Father Landry Védrenne

PhD Student


Father Landry Védrenne is a doctoral student in political science at the FASSE (Faculty of Social and Economic Sciences) of the Institut Catholique de Paris. He holds a Bachelor’s degree in theology from the Institut Catholique de Paris and a Master’s degree in Political Science from the National Taiwan University of Political Science in Taipei (National Chengchi University-NCCU). He dedicates his research to the Sino-Vatican relations established under Pope Pius XII, as a basis for the possible normalization of diplomatic relations between China and the Holy See.

Olivier Janin

Seminar Student


Olivier Janin graduated from ESSEC, and has moved back to France after a twenty-year long career in the United States. Deeply attached to Taiwan, he is taking advantage of this return to remain alert to the changes on the island.

Wang Chien-hui

PhD Student in Literature


Wang Chien-hui holds a Master’s degree in General and Comparative Literature (2017) and is preparing a PhD under the supervision of Philippe Daros and Sandrine Marchand at the Université Sorbonne Nouvelle.

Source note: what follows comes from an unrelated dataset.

Relaxed structures: HfSnSe2Te2

Films of HfSnSe2Te2 were cut with (010) or (100) faces. Each has the bulk's composition, and bare surfaces. Indices refer to the conventional cell of the ordered crystal (C2/m). The in-plane lattice was held at the bulk's, and all atoms relaxed.

HfSnSe2Te2 (C2/m), relaxed in PBEsol (VASP):
{"group": "C2/m", "cell": {"a": 14.286, "b": 3.805, "c": 7.114, "beta": 119.79}, "sites": [["Hf", "2d", 0, 0.5, 0.5], ["Se", "4i", 0.1181, 0, 0.4589], ["Sn", "2a", 0, 0, 0], ["Te", "4i", 0.1502, 0.5, 0.967]]}

The (010) surface of HfSnSe2Te2 (C2/m), 7.7 Å film, relaxed in PBEsol (VASP):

Entitled “Reading from the outside: the litterarity of identity and insular poetics in “Taiwanese” literature”, her research focuses on literary perspectives such as language, time and space as well as aesthetic experience. Her research focuses on literary perspectives such as language, time and space, as well as aesthetic experience. Her studies of the island of Formosa aim to identify the particularities that distinguish Taiwanese literature from other so-called Sino-phone literatures.

Marc Allassonnière-Tang

Researcher


Marc Allassonnière-Tang is a researcher, affiliated to the Eco-anthropology laboratory (EA) UMR 7206 (CNRS). His academic background is in general linguistics, with a focus on topics such as syntax, phonology, and discourse analysis.

Michèle Leung

PHD student


Michèle Leung (梁喜昕) is a doctoral candidate at the CRAL (Centre des Recherches sur les Arts et le Langage – Center for Art and Languages) at the EHESS (École des Hautes Etudes en Sciences Sociales – School of Advanced Studies in the Social Sciences). After obtaining a Bachelor’s degree in Chinese language and civilisation (INALCO) and a Master’s degree in Arts, Literature and Languages (EHESS), she is now working on a doctoral project called “The mutations of ink: production, uses and aesthetics in East Asia”, which she is leading in collaboration with the National Taipei University of Education (NTUE). This research aims to analyse ink as an object through the circulation and transmission of knowledge and know-how. She has chosen a synchronic and diachronic approach to the topic in the light of material culture, in order to lay the foundations of the social history of ink.

Chanyueh Liu

Lecturer


Liu Chanyueh received a PhD in ethnoscenology from Paris 8 University. He is a sinologist and teaches Taiwanese and Mandarin Chinese at INALCO. His research focuses on interaction and adaptation, particularly in relation to the approach to cultural studies. His main research topics are: The question of the body in artistic creation (theater, dance and painting) and its practices in socio-cultural and religious phenomena; the interaction between literature and societal evolution (theater, novels and poetry); the role of the body in teaching – sensory perception and mastery of Chinese tones.
He also published the book La marche et le corps dansant – une réflexion au croisement des cultures française et chinoise (Walking and the dancing body – an analysis at the crossroads of French and Chinese cultures) in 2015 at René Viénet Editions. Aside from teaching and research, he is striving to cultivate his poetry writing. He is also training in contemporary dance and classical singing.

Tu Tsao-Yin

Interpreter


Tu Tsao-yin is a freelance conference interpreter. She graduated from INALCO and ESIT (School of Interpretation and Translation). Other than her interest for languages, she is passionate about the social and intercultural relationships that are created through exchanges.

Nicolas de la Peña

Multimedia manager


Nicolas is in charge of maintenance of the website, as well as the design of multimedia content. He has a degree in Web UI / UX design. He is fluent in Spanish, Portuguese, and English.